Each entry here needs to be given again exactly.

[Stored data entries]
☆ ☆ ☆ ☆

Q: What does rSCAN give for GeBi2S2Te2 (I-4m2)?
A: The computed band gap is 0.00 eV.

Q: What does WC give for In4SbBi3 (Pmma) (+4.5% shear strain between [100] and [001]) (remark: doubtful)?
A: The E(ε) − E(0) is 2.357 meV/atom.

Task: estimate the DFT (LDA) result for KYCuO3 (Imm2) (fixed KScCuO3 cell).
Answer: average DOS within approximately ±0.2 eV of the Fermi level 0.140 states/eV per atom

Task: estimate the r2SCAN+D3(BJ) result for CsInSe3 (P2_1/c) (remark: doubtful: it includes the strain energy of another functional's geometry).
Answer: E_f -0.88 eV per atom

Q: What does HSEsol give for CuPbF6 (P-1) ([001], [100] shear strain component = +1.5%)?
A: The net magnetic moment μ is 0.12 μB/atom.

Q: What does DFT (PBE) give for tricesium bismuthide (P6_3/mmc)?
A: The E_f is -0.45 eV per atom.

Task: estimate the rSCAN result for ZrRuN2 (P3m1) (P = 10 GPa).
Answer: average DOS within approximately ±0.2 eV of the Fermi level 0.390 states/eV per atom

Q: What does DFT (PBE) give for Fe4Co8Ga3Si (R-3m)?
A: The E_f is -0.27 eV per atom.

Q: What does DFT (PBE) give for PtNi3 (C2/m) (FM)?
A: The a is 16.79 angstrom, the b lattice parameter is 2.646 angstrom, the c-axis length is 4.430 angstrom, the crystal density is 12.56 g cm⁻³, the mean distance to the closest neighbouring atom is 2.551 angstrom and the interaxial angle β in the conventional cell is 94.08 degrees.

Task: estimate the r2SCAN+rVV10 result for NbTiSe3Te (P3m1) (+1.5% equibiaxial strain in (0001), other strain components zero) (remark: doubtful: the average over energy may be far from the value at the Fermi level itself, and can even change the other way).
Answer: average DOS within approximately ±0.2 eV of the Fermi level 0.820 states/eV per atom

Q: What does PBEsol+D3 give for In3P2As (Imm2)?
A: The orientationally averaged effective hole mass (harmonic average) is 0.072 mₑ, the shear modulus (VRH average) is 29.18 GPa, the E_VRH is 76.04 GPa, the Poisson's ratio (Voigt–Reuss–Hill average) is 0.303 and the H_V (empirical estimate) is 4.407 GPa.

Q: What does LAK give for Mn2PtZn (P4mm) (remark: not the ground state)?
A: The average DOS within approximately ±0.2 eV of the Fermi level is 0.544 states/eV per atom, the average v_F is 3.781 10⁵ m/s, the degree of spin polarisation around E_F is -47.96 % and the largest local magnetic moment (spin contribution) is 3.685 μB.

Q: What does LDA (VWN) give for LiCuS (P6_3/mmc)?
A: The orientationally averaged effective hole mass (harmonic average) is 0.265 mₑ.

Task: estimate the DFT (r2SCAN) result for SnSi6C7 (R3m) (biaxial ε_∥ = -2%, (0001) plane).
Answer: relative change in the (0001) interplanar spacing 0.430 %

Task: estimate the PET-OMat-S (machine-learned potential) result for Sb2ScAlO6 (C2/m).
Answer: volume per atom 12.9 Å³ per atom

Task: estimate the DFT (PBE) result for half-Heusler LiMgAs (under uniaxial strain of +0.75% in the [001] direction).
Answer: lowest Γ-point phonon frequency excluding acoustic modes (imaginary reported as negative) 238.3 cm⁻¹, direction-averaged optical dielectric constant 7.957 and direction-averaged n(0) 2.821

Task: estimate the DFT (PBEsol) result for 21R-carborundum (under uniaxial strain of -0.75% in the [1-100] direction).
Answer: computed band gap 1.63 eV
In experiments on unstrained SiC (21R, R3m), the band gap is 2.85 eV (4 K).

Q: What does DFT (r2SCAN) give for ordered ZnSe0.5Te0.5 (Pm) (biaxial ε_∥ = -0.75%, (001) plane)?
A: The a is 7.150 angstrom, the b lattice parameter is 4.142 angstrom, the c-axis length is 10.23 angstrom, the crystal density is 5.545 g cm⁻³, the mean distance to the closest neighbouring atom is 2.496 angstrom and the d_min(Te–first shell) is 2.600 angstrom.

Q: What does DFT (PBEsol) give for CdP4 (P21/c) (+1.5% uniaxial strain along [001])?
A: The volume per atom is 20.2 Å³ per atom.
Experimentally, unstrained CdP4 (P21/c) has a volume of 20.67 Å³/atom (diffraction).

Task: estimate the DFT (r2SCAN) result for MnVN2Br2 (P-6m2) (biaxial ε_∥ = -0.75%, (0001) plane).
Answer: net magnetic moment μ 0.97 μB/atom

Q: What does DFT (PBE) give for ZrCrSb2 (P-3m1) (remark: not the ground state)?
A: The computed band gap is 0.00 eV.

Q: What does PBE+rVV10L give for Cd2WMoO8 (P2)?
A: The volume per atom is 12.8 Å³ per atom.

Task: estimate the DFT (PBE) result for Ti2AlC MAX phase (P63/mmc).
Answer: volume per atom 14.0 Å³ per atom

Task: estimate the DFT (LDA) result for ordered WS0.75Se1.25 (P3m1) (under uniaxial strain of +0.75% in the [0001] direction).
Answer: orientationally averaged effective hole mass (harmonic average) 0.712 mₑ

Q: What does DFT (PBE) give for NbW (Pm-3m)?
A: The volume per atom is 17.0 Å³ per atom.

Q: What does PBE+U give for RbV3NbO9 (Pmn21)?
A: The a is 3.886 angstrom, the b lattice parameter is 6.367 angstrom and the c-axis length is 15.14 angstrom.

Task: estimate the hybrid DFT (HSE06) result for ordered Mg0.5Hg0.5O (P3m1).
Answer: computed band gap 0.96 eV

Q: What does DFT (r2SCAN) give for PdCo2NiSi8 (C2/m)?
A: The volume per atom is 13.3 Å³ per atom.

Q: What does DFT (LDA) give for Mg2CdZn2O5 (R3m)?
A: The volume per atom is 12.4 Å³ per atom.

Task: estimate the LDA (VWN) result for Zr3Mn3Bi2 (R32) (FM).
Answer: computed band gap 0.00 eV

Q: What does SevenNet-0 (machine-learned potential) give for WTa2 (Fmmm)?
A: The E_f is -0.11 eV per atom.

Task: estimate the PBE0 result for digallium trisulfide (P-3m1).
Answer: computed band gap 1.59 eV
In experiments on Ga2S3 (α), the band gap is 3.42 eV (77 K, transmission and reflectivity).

☆ ☆ ☆ ☆

*Answer box*:
Q: What does rSCAN give for GeBi2S2Te2 (I-4m2)?
A: The computed band gap is 0.00 eV.

Q: What does WC give for In4SbBi3 (Pmma) (+4.5% shear strain between [100] and [001]) (remark: doubtful)?
A: The E(ε) − E(0) is 2.357 meV/atom.

Task: estimate the DFT (LDA) result for KYCuO3 (Imm2) (fixed KScCuO3 cell).
Answer: average DOS within approximately ±0.2 eV of the Fermi level 0.140 states/eV per atom

Task: estimate the r2SCAN+D3(BJ) result for CsInSe3 (P2_1/c) (remark: doubtful: it includes the strain energy of another functional's geometry).
Answer: E_f -0.88 eV per atom

Q: What does HSEsol give for CuPbF6 (P-1) ([001], [100] shear strain component = +1.5%)?
A: The net magnetic moment μ is 0.12 μB/atom.

Q: What does DFT (PBE) give for tricesium bismuthide (P6_3/mmc)?
A: The E_f is -0.45 eV per atom.

Task: estimate the rSCAN result for ZrRuN2 (P3m1) (P = 10 GPa).
Answer: average DOS within approximately ±0.2 eV of the Fermi level 0.390 states/eV per atom

Q: What does DFT (PBE) give for Fe4Co8Ga3Si (R-3m)?
A: The E_f is -0.27 eV per atom.

Q: What does DFT (PBE) give for PtNi3 (C2/m) (FM)?
A: The a is 16.79 angstrom, the b lattice parameter is 2.646 angstrom, the c-axis length is 4.430 angstrom, the crystal density is 12.56 g cm⁻³, the mean distance to the closest neighbouring atom is 2.551 angstrom and the interaxial angle β in the conventional cell is 94.08 degrees.

Task: estimate the r2SCAN+rVV10 result for NbTiSe3Te (P3m1) (+1.5% equibiaxial strain in (0001), other strain components zero) (remark: doubtful: the average over energy may be far from the value at the Fermi level itself, and can even change the other way).
Answer: average DOS within approximately ±0.2 eV of the Fermi level 0.820 states/eV per atom

Q: What does PBEsol+D3 give for In3P2As (Imm2)?
A: The orientationally averaged effective hole mass (harmonic average) is 0.072 mₑ, the shear modulus (VRH average) is 29.18 GPa, the E_VRH is 76.04 GPa, the Poisson's ratio (Voigt–Reuss–Hill average) is 0.303 and the H_V (empirical estimate) is 4.407 GPa.

Q: What does LAK give for Mn2PtZn (P4mm) (remark: not the ground state)?
A: The average DOS within approximately ±0.2 eV of the Fermi level is 0.544 states/eV per atom, the average v_F is 3.781 10⁵ m/s, the degree of spin polarisation around E_F is -47.96 % and the largest local magnetic moment (spin contribution) is 3.685 μB.

Q: What does LDA (VWN) give for LiCuS (P6_3/mmc)?
A: The orientationally averaged effective hole mass (harmonic average) is 0.265 mₑ.

Task: estimate the DFT (r2SCAN) result for SnSi6C7 (R3m) (biaxial ε_∥ = -2%, (0001) plane).
Answer: relative change in the (0001) interplanar spacing 0.430 %

Task: estimate the PET-OMat-S (machine-learned potential) result for Sb2ScAlO6 (C2/m).
Answer: volume per atom 12.9 Å³ per atom

Task: estimate the DFT (PBE) result for half-Heusler LiMgAs (under uniaxial strain of +0.75% in the [001] direction).
Answer: lowest Γ-point phonon frequency excluding acoustic modes (imaginary reported as negative) 238.3 cm⁻¹, direction-averaged optical dielectric constant 7.957 and direction-averaged n(0) 2.821

Task: estimate the DFT (PBEsol) result for 21R-carborundum (under uniaxial strain of -0.75% in the [1-100] direction).
Answer: computed band gap 1.63 eV
In experiments on unstrained SiC (21R, R3m), the band gap is 2.85 eV (4 K).

Q: What does DFT (r2SCAN) give for ordered ZnSe0.5Te0.5 (Pm) (biaxial ε_∥ = -0.75%, (001) plane)?
A: The a is 7.150 angstrom, the b lattice parameter is 4.142 angstrom, the c-axis length is 10.23 angstrom, the crystal density is 5.545 g cm⁻³, the mean distance to the closest neighbouring atom is 2.496 angstrom and the d_min(Te–first shell) is 2.600 angstrom.

Q: What does DFT (PBEsol) give for CdP4 (P21/c) (+1.5% uniaxial strain along [001])?
A: The volume per atom is 20.2 Å³ per atom.
Experimentally, unstrained CdP4 (P21/c) has a volume of 20.67 Å³/atom (diffraction).

Task: estimate the DFT (r2SCAN) result for MnVN2Br2 (P-6m2) (biaxial ε_∥ = -0.75%, (0001) plane).
Answer: net magnetic moment μ 0.97 μB/atom

Q: What does DFT (PBE) give for ZrCrSb2 (P-3m1) (remark: not the ground state)?
A: The computed band gap is 0.00 eV.

Q: What does PBE+rVV10L give for Cd2WMoO8 (P2)?
A: The volume per atom is 12.8 Å³ per atom.

Task: estimate the DFT (PBE) result for Ti2AlC MAX phase (P63/mmc).
Answer: volume per atom 14.0 Å³ per atom

Task: estimate the DFT (LDA) result for ordered WS0.75Se1.25 (P3m1) (under uniaxial strain of +0.75% in the [0001] direction).
Answer: orientationally averaged effective hole mass (harmonic average) 0.712 mₑ

Q: What does DFT (PBE) give for NbW (Pm-3m)?
A: The volume per atom is 17.0 Å³ per atom.

Q: What does PBE+U give for RbV3NbO9 (Pmn21)?
A: The a is 3.886 angstrom, the b lattice parameter is 6.367 angstrom and the c-axis length is 15.14 angstrom.

Task: estimate the hybrid DFT (HSE06) result for ordered Mg0.5Hg0.5O (P3m1).
Answer: computed band gap 0.96 eV

Q: What does DFT (r2SCAN) give for PdCo2NiSi8 (C2/m)?
A: The volume per atom is 13.3 Å³ per atom.

Q: What does DFT (LDA) give for Mg2CdZn2O5 (R3m)?
A: The volume per atom is 12.4 Å³ per atom.

Task: estimate the LDA (VWN) result for Zr3Mn3Bi2 (R32) (FM).
Answer: computed band gap 0.00 eV

Q: What does SevenNet-0 (machine-learned potential) give for WTa2 (Fmmm)?
A: The E_f is -0.11 eV per atom.

Task: estimate the PBE0 result for digallium trisulfide (P-3m1).
Answer: computed band gap 1.59 eV
In experiments on Ga2S3 (α), the band gap is 3.42 eV (77 K, transmission and reflectivity).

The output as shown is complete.